At the 60th annual Grammy Awards Ceremony on Sunday night (Jan. 28), Maren Morris garnered a nod in the Best Country Solo Performance category for her single "I Could Use a Love Song," and also joined Eric Church and Brothers Osborne for an emotional tribute performance of Eric Clapton's "Tears in Heaven" to honor the victims of last year's mass shooting at the Route 91 Harvest Festival in Las Vegas, Nev., and of May's terrorist bombing outside an Ariana Grande concert in Manchester, England. Before the ceremony, Morris spoke with Rolling Stone to address an issue that, given the circumstances of that tribute, the singer couldn't help but have on her mind going into the evening: gun control.

"We need to protect ourselves and our children, and I want the country music community to get brave and talk about it," Morris tells Rolling Stone. "Unfortunately, it takes a tragedy like Vegas to start that conversation, but I'm hoping it impacts positive change from now on, so we never have to see this again."

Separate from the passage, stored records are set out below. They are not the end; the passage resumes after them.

Calculated properties

r2SCAN+rVV10 gives polar orthorhombic (Pca21) ZrO2 with Sc on 6.25% of the cation sites and compensating vacancies on 1.56% of the O sites ((111) film at -3% biaxial strain, one quasi-random Zr30Sc2O63 cell) (remark: not checked against measurements) a lattice constant a of 5.190 Å, a cell length b of 5.006 Å and a lattice parameter c of 5.055 Å.

r2SCAN+rVV10 predicts that anatase TiO₂ co-doped with 1 Nd and 1 Ta on Ti sites per 8 formula units (relaxed to zero stress, lowest-energy configuration sampled, SG P1, axes as in ideal anatase, a ≤ b) (remark: not checked against measurements) has an a of 3.768 Å, a unit-cell dimension b of 3.810 Å, a c of 10.397 Å, a volume per formula unit of 37.30 Å³ and a max. cell-angle deviation from 90° of 1.4 deg.

DFT-r2SCAN gives PdAl₂ (Fm3̄m) an a of 5.903 Å.

r2SCAN+rVV10 predicts that wz-Al₀.₇₅Sc₀.₂₅N with Zr and compensating vacancies on 6.25% and 2.08% of the cation lattice sites, respectively ((0001)-oriented film at -2% biaxial strain, single Al₃₂Sc₁₂Zr₃N₄₈ special quasirandom structure) (remark: not checked against measurements) has a lattice constant a of 3.210 Å and a lattice parameter c of 5.044 Å.

DFT-PBEsol predicts that polar o-Hf₀.₅Zr₀.₅O₂ with 12.5% of the cations replaced by La and 3.12% of the O sites left vacant as compensation ((001)-oriented film at +2% biaxial strain, single Hf₁₄Zr₁₄La₄O₆₂ special quasirandom structure) (remark: not checked against measurements; the polar phase is strongly distorted) has a lattice constant a of 5.384 Å, a cell length b of 5.208 Å and a lattice parameter c of 5.088 Å.

DFT-PBEsol predicts that Hf₀.₅Zr₀.₅O₂ in space group Pca2₁ (No. 29) ((011)-oriented film at 0% biaxial strain, single Hf₁₆Zr₁₆O₆₄ special quasirandom structure) (remark: not checked against measurements) has a lattice constant a of 5.242 Å, a cell length b of 5.034 Å and a lattice parameter c of 5.056 Å.

DFT-PBEsol predicts that polar o-ZrO₂ with 6.25% of the cations replaced by La and 1.56% of the O sites left vacant as compensation ((111)-oriented film at +2% biaxial strain, single Zr₃₀La₂O₆₃ special quasirandom structure) (remark: not checked against measurements) has a lattice constant a of 5.324 Å, a cell length b of 5.119 Å and a lattice parameter c of 5.147 Å.

DFT-PBEsol gives anatase TiO₂ co-doped with 4 Mg and 8 Ta on Ti sites per 12 formula units (lowest-energy configuration in the search, zero-stress geometry, symmetry P1̄, a ≤ b along the parent anatase axes) (remark: not checked against measurements) an a of 3.884 Å, a unit-cell dimension b of 3.896 Å, a c of 10.041 Å, a volume per formula unit of 37.99 Å³ and a max. cell-angle deviation from 90° of 0.4 deg.

DFT (LDA) predicts that La-doped anatase TiO₂ with 2 La substituting for Ti and 1 oxygen vacancy per 16 formula units (most stable configuration found, fully relaxed, Pm symmetry, ideal anatase axes, a ≤ b) (remark: not checked against measurements; the anatase cell is partly reconstructed; functionals give different space groups) has an a of 3.747 Å, a unit-cell dimension b of 3.799 Å, a c of 9.661 Å, a volume per formula unit of 34.37 Å³ and a max. cell-angle deviation from 90° of 1.3 deg.

DFT-r2SCAN gives polar o-ZrO₂ with 6.25% of the cations replaced by Er and 1.56% of the O sites left vacant as compensation ((111)-oriented film at -2% biaxial strain, single Zr₃₀Er₂O₆₃ special quasirandom structure) (remark: not checked against measurements) a lattice constant a of 5.244 Å, a cell length b of 5.054 Å and a lattice parameter c of 5.104 Å.

DFT-r2SCAN gives ScZn₂ (P6₃/mmc) an a of 5.219 Å and a c of 8.400 Å. As measured, it has a = 5.251, c = 8.477 Å (single crystal, single-crystal diffraction).

DFT-PBEsol gives anatase TiO2 ((001) film clamped to the lattice of LaNiO3, space group I41/amd, the ideal anatase cell's axes a ≤ b) (remark: not checked against measurements) an a of 3.796 Å, a unit-cell dimension b of 3.796 Å, a c of 9.456 Å and a volume per formula unit of 34.06 Å³.

r2SCAN+rVV10 predicts that zinc blende Al₀.₇₅Sc₀.₂₅N doped with 2.08% Gd on the cation sites (zero external stress, random alloy modelled by one Al₃₅Sc₁₂GdN₄₈ SQS) (remark: not checked against measurements) has a lattice constant a of 4.510 Å.

r2SCAN+rVV10 predicts that N-substituted o-HfO₂ (Pca2₁, polar) with N on 3.12% of anion sites and compensating vacancies on 1.56% of O sites (+2% biaxially strained (001) film, modeled with a cell of Hf₃₂O₆₁N₂) (remark: not checked against measurements) has a lattice constant a of 5.332 Å, a cell length b of 5.120 Å and a lattice parameter c of 5.005 Å.

DFT-r2SCAN predicts that NbPd₂ (Immm) has an a of 2.8291 Å, a unit cell dimension b of 3.928 Å and a c of 8.4125 Å.

DFT-r2SCAN gives HfMoP (P6̄2m) an a of 6.902 Å and a c of 3.405 Å.

DFT-r2SCAN predicts that YPdZn (Pnma) (lattice parameters b < a < c) has an a of 6.968 Å, a unit cell dimension b of 4.144 Å and a c of 8.064 Å.

DFT-PBEsol gives GaN (wurtzite), Zn content 16.7% and Zr content 16.7% of cation sites ((0001)-oriented film at -2% biaxial strain, single Ga₃₂Zn₈Zr₈N₄₈ special quasirandom structure) (remark: not checked against measurements) a lattice constant a of 3.202 Å and a lattice parameter c of 5.307 Å.

r2SCAN+rVV10 gives In-substituted wurtzite AlN (33.3% cation-site substitution) ((0001)-oriented film at +2% biaxial strain, single Al₃₂In₁₆N₄₈ special quasirandom structure) (remark: not checked against measurements) a lattice constant a of 3.307 Å and a lattice parameter c of 5.157 Å.

DFT-PBEsol gives perovskite SrTiO₃ with 2 substitutional Ga_Ti and 1 V_O in 4 formula units (lowest arrangement found, stress-free, space group Amm2, pseudocubic axes a ≤ b ≤ c) (remark: not checked against measurements) an a of 3.862 Å, a unit-cell dimension b of 3.905 Å, a c of 3.945 Å, a volume per formula unit of 59.50 Å³ and a mean angle subtended at a shared anion by adjacent octahedral cations of 169.3 deg.

r2SCAN+rVV10 predicts that Y-substituted wurtzite Al₀.₆₇Sc₀.₃₃N (16.7% cation-site substitution) ((0001)-oriented film at -1% biaxial strain, single Al₂₄Sc₁₆Y₈N₄₈ special quasirandom structure) (remark: not checked against measurements) has a lattice constant a of 3.370 Å and a lattice parameter c of 5.083 Å.

DFT-r2SCAN gives FeB-type YNi (Pnma) (axes b < c < a) an a of 7.191 Å, a unit cell dimension b of 4.074 Å and a c of 5.486 Å. As measured, it has a = 7.12 Å (single crystal, single-crystal rotation and Weissenberg X-ray photographs, on the paper's own axes).

r2SCAN+rVV10 predicts that Sc-substituted wurtzite AlN (25% cation-site substitution) ((0001)-oriented film at +1% biaxial strain, single Al₃₆Sc₁₂N₄₈ special quasirandom structure) (remark: not checked against measurements) has a lattice constant a of 3.252 Å and a lattice parameter c of 4.943 Å.

DFT-r2SCAN gives AlN (wurtzite), Mg content 16.7% and Ta content 8.33% of cation sites (zero external stress, random alloy modelled by one Al₃₆Mg₈Ta₄N₄₈ SQS) (remark: not checked against measurements) a lattice constant a of 3.184 Å and a lattice parameter c of 5.033 Å.

r2SCAN+rVV10 predicts that polar orthorhombic (Pca21) ZrO2 with Mg on 3.12% of the cation sites and compensating vacancies on 1.56% of the O sites ((111) film at -1% biaxial strain, one quasi-random Zr31MgO63 cell) (remark: not checked against measurements) has a lattice constant a of 5.240 Å, a cell length b of 5.047 Å and a lattice parameter c of 5.075 Å.

DFT-r2SCAN gives MoNiP₈ (P3̄1c) an a of 6.239 Å and a c of 8.754 Å. In experiments on it, a = 6.222, c = 8.73 Å (diffraction).

DFT-r2SCAN predicts that NiSbSe (P2₁3) has an a of 6.101 Å. In the lab, it shows a = 6.087 Å (diffraction).

r2SCAN+rVV10 predicts that rock-salt MgO with 1 Be for Mg in 16 formula units ((001) film at -2% biaxial strain, space group Cm, pseudocubic axes a ≤ b) (remark: not checked against measurements) has an a of 4.091 Å, a unit-cell dimension b of 4.091 Å, a c of 4.228 Å, a volume per formula unit of 17.69 Å³ and a max. cell-angle deviation from 90° of 0.2 deg.

DFT-r2SCAN predicts that zirconium diphosphide (Pnma) (lattice parameters b < a < c) has an a of 6.517 Å, a unit cell dimension b of 3.528 Å and a c of 8.793 Å. In the lab, it shows a = 6.505, b = 3.517, c = 8.757 Å (diffraction, on the paper's own axes).

DFT (LDA) predicts that perovskite-phase SrHfO₃ with Y occupying 1 of the Hf sites and F occupying 1 of the O sites in 8 formula units (minimum-energy configuration among those sampled, fully optimized, P1 symmetry, a ≤ b ≤ c in pseudocubic notation) (remark: not checked against measurements) has an a of 4.053 Å, a unit-cell dimension b of 4.059 Å, a c of 4.060 Å, a volume per formula unit of 66.79 Å³, a mean angle subtended at a shared anion by adjacent octahedral cations of 153.9 deg and a max. cell-angle deviation from 90° of 0.6 deg.

DFT-PBEsol predicts that polar o-HfO₂ co-doped with cation-site Sc (12.5%) and anion-site F (6.25%) (zero external stress, random alloy modelled by one Hf₂₈Sc₄O₆₀F₄ SQS) (remark: not checked against measurements) has a lattice constant a of 5.224 Å, a cell length b of 5.017 Å and a lattice parameter c of 5.054 Å.

DFT-PBEsol predicts that magnesium and hafnium co-doped GaN, hexagonal BN-like polymorph with planarity enforced, 12.5% and 12.5% of cation sites respectively (zero external stress, random alloy modelled by one Ga₃₆Mg₆Hf₆N₄₈ SQS) (remark: not checked against measurements) has a lattice constant a of 3.398 Å and a lattice parameter c of 4.626 Å.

r²SCAN+rVV10 with HSE06 band edges run on monoclinic SiAs, substitutional germanium impurity at the arsenic site (GeAs), 4i, frac. coords. 0.33 0 0.33, growth conditions minimizing the defect's E_form finished: defect formation energy at mid-gap = 0.64 eV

When α-ytterbium dihydride (-2% uniaxial strain along [100]) is calculated with hybrid DFT (HSE06) (remark: 4f levels left out), the computed smallest direct gap is 4.939 eV.
We ran DFT-PBEsol on ZrRu3C (Pm-3m) and found that its lattice constant a is 4.047 Å, its density is 10.19 g/cm³, its mean distance to the nearest neighbour is 2.191 Å, its shortest distance from Ru to its first shell of neighbours is 2.023 Å and its longest distance from Ru to its first shell of neighbours is 2.023 Å.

{"formula": "Co3Li4O16P4V", "sg": "Pm, #6", "xc": "r²SCAN+U", "mean Bader basin volume (Li) [Å³]": 3.1, "mean Bader basin volume (Co) [Å³]": 9.7, "mean Bader basin volume (V) [Å³]": 10.5, "mean Bader basin volume (P) [Å³]": 2.8, "mean Bader basin volume (O) [Å³]": 13.9}
{"formula": "Ti5Sb3Se", "sg": "P63/mcm", "xc": "r²SCAN", "resistivity times mean free path along worst axis [×10⁻¹⁶ Ω m²]": 23.0, "spin polarisation of current [%]": 7}
{"formula": "YScRuRh", "sg": "F-43m", "xc": "r²SCAN", "states at the Fermi level [per eV per atom]": 0.46}
{"formula": "Zr2IrCu", "sg": "P21/m", "xc": "r²SCAN", "calculated band gap with spin-orbit coupling [eV]": 0.00}
{"formula": "Pd3Se4", "sg": "R-3m", "xc": "r²SCAN+rVV10", "mean Bader charge (Pd) [e]": 0.15, "mean Bader charge (Se) [e]": -0.12}
{"formula": "As3LaY2", "sg": "P-3m1, #164", "xc": "r²SCAN+rVV10", "elastic constant (C11) [GPa]": 144, "elastic constant (C12) [GPa]": 39.3, "elastic constant (C13) [GPa]": 53.0, "elastic constant (C33) [GPa]": 133, "elastic constant (C44) [GPa]": 66.3, "elastic constant (C14) [GPa]": 18.9}
{"formula": "Sc2Si", "sg": "Pnma", "xc": "r²SCAN", "field gradient Vzz (Si) [×10²¹ V/m²]": 1.64, "field gradient's asymmetry (Si)": 0.74}
{"formula": "AgAl6Zn5", "sg": "Cmmm, #65", "xc": "r²SCAN", "bulk modulus [GPa]": 90}
{"formula": "Ag3Cl2F6U", "sg": "C2/m, #12", "xc": "r²SCAN+U", "net magnetic moment [μB/atom]": 0.08}
{"formula": "GePd6Si2", "sg": "P-62m, #189", "xc": "r²SCAN", "formation energy [eV/atom]": -0.61}
{"formula": "MoPt3", "sg": "Pmmn, #59", "xc": "r²SCAN", "bulk modulus [GPa]": 290}
{"formula": "GeSiV", "sg": "P3212, #153", "xc": "r²SCAN", "plasma frequency [eV]": 2.76, "rms Fermi velocity [×10⁵ m/s]": 3.04, "resistivity times mean free path [×10⁻¹⁶ Ω m²]": 23.3, "lowest plasma frequency [eV]": 2.46, "highest plasma frequency [eV]": 3.27, "resistivity times mean free path along best axis [×10⁻¹⁶ Ω m²]": 19.6}
{"formula": "diyttrium carbide", "sg": "Fd-3m, #227", "xc": "r²SCAN", "reflectance (450 nm) [%]": 29, "reflectance (550 nm) [%]": 44, "reflectance (633 nm) [%]": 37, "reflectance (650 nm) [%]": 36}
{"formula": "AgMg6Rh5", "sg": "Cmmm, #65", "xc": "r²SCAN", "plasma frequency [eV]": 5.15, "rms Fermi velocity [×10⁵ m/s]": 6.17, "resistivity times mean free path [×10⁻¹⁶ Ω m²]": 12.4, "lowest plasma frequency [eV]": 4.70, "highest plasma frequency [eV]": 5.48, "resistivity times mean free path along best axis [×10⁻¹⁶ Ω m²]": 11.2}
{"formula": "CoGa3Ir2", "sg": "P4/mmm, #123", "xc": "r²SCAN", "mean Bader charge (Co) [e]": -0.23, "mean Bader charge (Ir) [e]": -0.93, "mean Bader charge (Ga) [e]": 0.70}
{"formula": "AuCa5Rh2", "sg": "I4/mcm, #140", "xc": "r²SCAN", "formation energy [eV/atom]": -0.49}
When ScAl3Si2O10 [Pnn2] is calculated with DFT (PBEsol), the effective mass of electrons is 0.54 mₑ.
When MgO3Si [Ibam, no. 72] is calculated with r²SCAN+D3(BJ), the effective mass of electrons is 0.50 mₑ.
We ran PBEsol+U on CdMgO3Zn [P3m1, no. 156] and found that its effective mass of electrons is 0.17 mₑ.
We ran DFT-LDA on RbBaHgSb [F-43m] and found that its effective mass of electrons is 0.16 mₑ.
When Ca4S4SeSr2Te [C2, no. 5] is calculated with rev-vdW-DF2 (remark: doubtful), the effective mass of electrons is 0.41 mₑ.
When Pb2SnCdSe4 [Pm] is calculated with WC, the effective mass of electrons is 0.43 mₑ.
We ran r2SCAN meta-GGA on I6NaRb2Tl [R-3, no. 148] and found that its effective mass of electrons is 0.54 mₑ.
We ran HSE06 hybrid DFT on GaIn4Sb5 [I-4, no. 82] and found that its effective mass of electrons is 0.02 mₑ.
When Hf2O8PbSi [Cmm2, no. 35] is calculated with r2SCAN meta-GGA, the effective mass of electrons is 0.41 mₑ.
We ran r2SCAN meta-GGA on MgCd3STe3 [R3m] and found that its effective mass of electrons is 0.15 mₑ.
When Pb2SnSTe2 [P3m1] is calculated with HSE06 hybrid DFT, the effective mass of electrons is 0.15 mₑ.
We ran SOGGA on NaPSr [R-3m, no. 166] and found that its effective mass of electrons is 0.18 mₑ.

{"formula": "Cu2HfSe4Zn", "sg": "I-4", "xc": "hybrid DFT (HSE06)", "volume per atom [A^3/atom]": 24}
{"formula": "AlPd6Y", "sg": "P4/mmm", "xc": "DFT (r2SCAN)", "volume per atom [A^3/atom]": 16}
{"formula": "Ga4PAsSb2", "sg": "Pmm2", "case": "-0.75% uniaxial strain along [010]", "xc": "hybrid DFT (HSE06)", "volume per atom [A^3/atom]": 25}
{"formula": "AsGeSe", "sg": "Pnna", "case": "(001) biaxial strain, ε = -3%", "xc": "PET-MAD-S 1.6+D3(BJ) (machine-learned potential)", "volume per atom [A^3/atom]": 25, "expt.": "unstrained AsGeSe (Pnna): volume = 24.94 Å³/atom (diffraction)"}
{"formula": "rhombohedral graphite (carbon)", "case": "-1% [11-20] uniaxial strain", "xc": "GFN1-xTB (tight binding)", "volume per atom [A^3/atom]": 8, "expt.": "unstrained C (R-3m): volume = 8.74 Å³/atom (diffraction)"}
{"formula": "LaScSi", "sg": "I4/mmm", "xc": "PET-OMAD-S (machine-learned potential)", "volume per atom [A^3/atom]": 24}
{"formula": "NbPt3", "sg": "I4/mmm", "xc": "DFT (PBEsol)", "volume per atom [A^3/atom]": 15, "expt.": "NbPt3 (P21/m): volume = 15.35 Å³/atom (diffraction)"}
{"formula": "monobromosilane", "sg": "Pmn21", "xc": "rVV10", "volume per atom [A^3/atom]": 17}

At the DFT (r2SCAN) level, Ca3MgNi8 [R3m] shows a total magnetic moment per atom of 0.15 μB per atom.

At the DFT (r2SCAN) level, Zr7Co2Au2 [Imm2] shows a total magnetic moment per atom of 0.00 μB per atom.

At the r²SCAN+rVV10 level, RbGdMgSe3 [Cmcm] shows a total magnetic moment per atom of 0.00 μB per atom.

At the r²SCAN+rVV10 level, NpP2O6F2 [C2/m] shows a total magnetic moment per atom of 0.00 μB per atom.

At the DFT (r2SCAN) level, NaNiUSe3 [Cmcm] shows a total magnetic moment per atom of 0.17 μB per atom.

At the r²SCAN+U level, Na2VO(P2O7) [P4bm] shows a total magnetic moment per atom of 0.00 μB per atom.

According to r²SCAN+U, Li2CoF5 [C2/c] has a total magnetic moment per atom of 0.00 μB per atom.

At the r²SCAN+rVV10 level, K2Y2PaSe6 [C2/m] shows a total magnetic moment per atom of 0.09 μB per atom.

Morris, who performed at the three-day Route 91 Festival the night before the Oct. 1 shooting spree that left 58 people dead and hundreds others injured, has a track record of taking a strong stance in favor of gun control. Shortly after the shooting, she told the Kansas City Star in an interview that she hoped to see more country artists come forward in favor of stricter gun legislation.

"This isn't about politicizing a tragedy," she says. "It's about waking up when something this horrific goes down and we say, 'How do we prevent this from ever happening again?' And that starts with the gun conversation."

The singer acknowledges that gun control is a polarizing issue among the country music community and its fan base. The majority of country musicians steer clear of the issue, though an increasing number are speaking out in support of changes in gun legislation. Following the Las Vegas shooting, Rosanne Cash wrote that "the NRA funds domestic terrorism" in a New York Times op-ed, Tim McGraw and Faith Hill publicly took a stance in favor of stricter gun laws in the Tennesean, and Margo Price advocated for more legislation surrounding who can purchase a firearm, even as a gun owner herself.

During Morris' tribute performance with Church and the Brothers Osborne, TJ Osborne wore a white rose on his lapel in support of the #TimesUp movement. The four singers gave a stripped-down acoustic performance against a backdrop of tiles featuring the shooting victims' names, written by hand.

The four performers did not directly speak out against gun violence in their pre-song remarks, instead focusing on honoring those who died in the shooting and bombing as well as expressing hope that music can provide some comfort for those who lost loved ones: "Eric, the Brothers Osborne and I, who all performed in Las Vegas that tragic weekend, wanted to come together and honor the memory of the beautiful, music-loving souls so cruelly taken from us," Morris said onstage.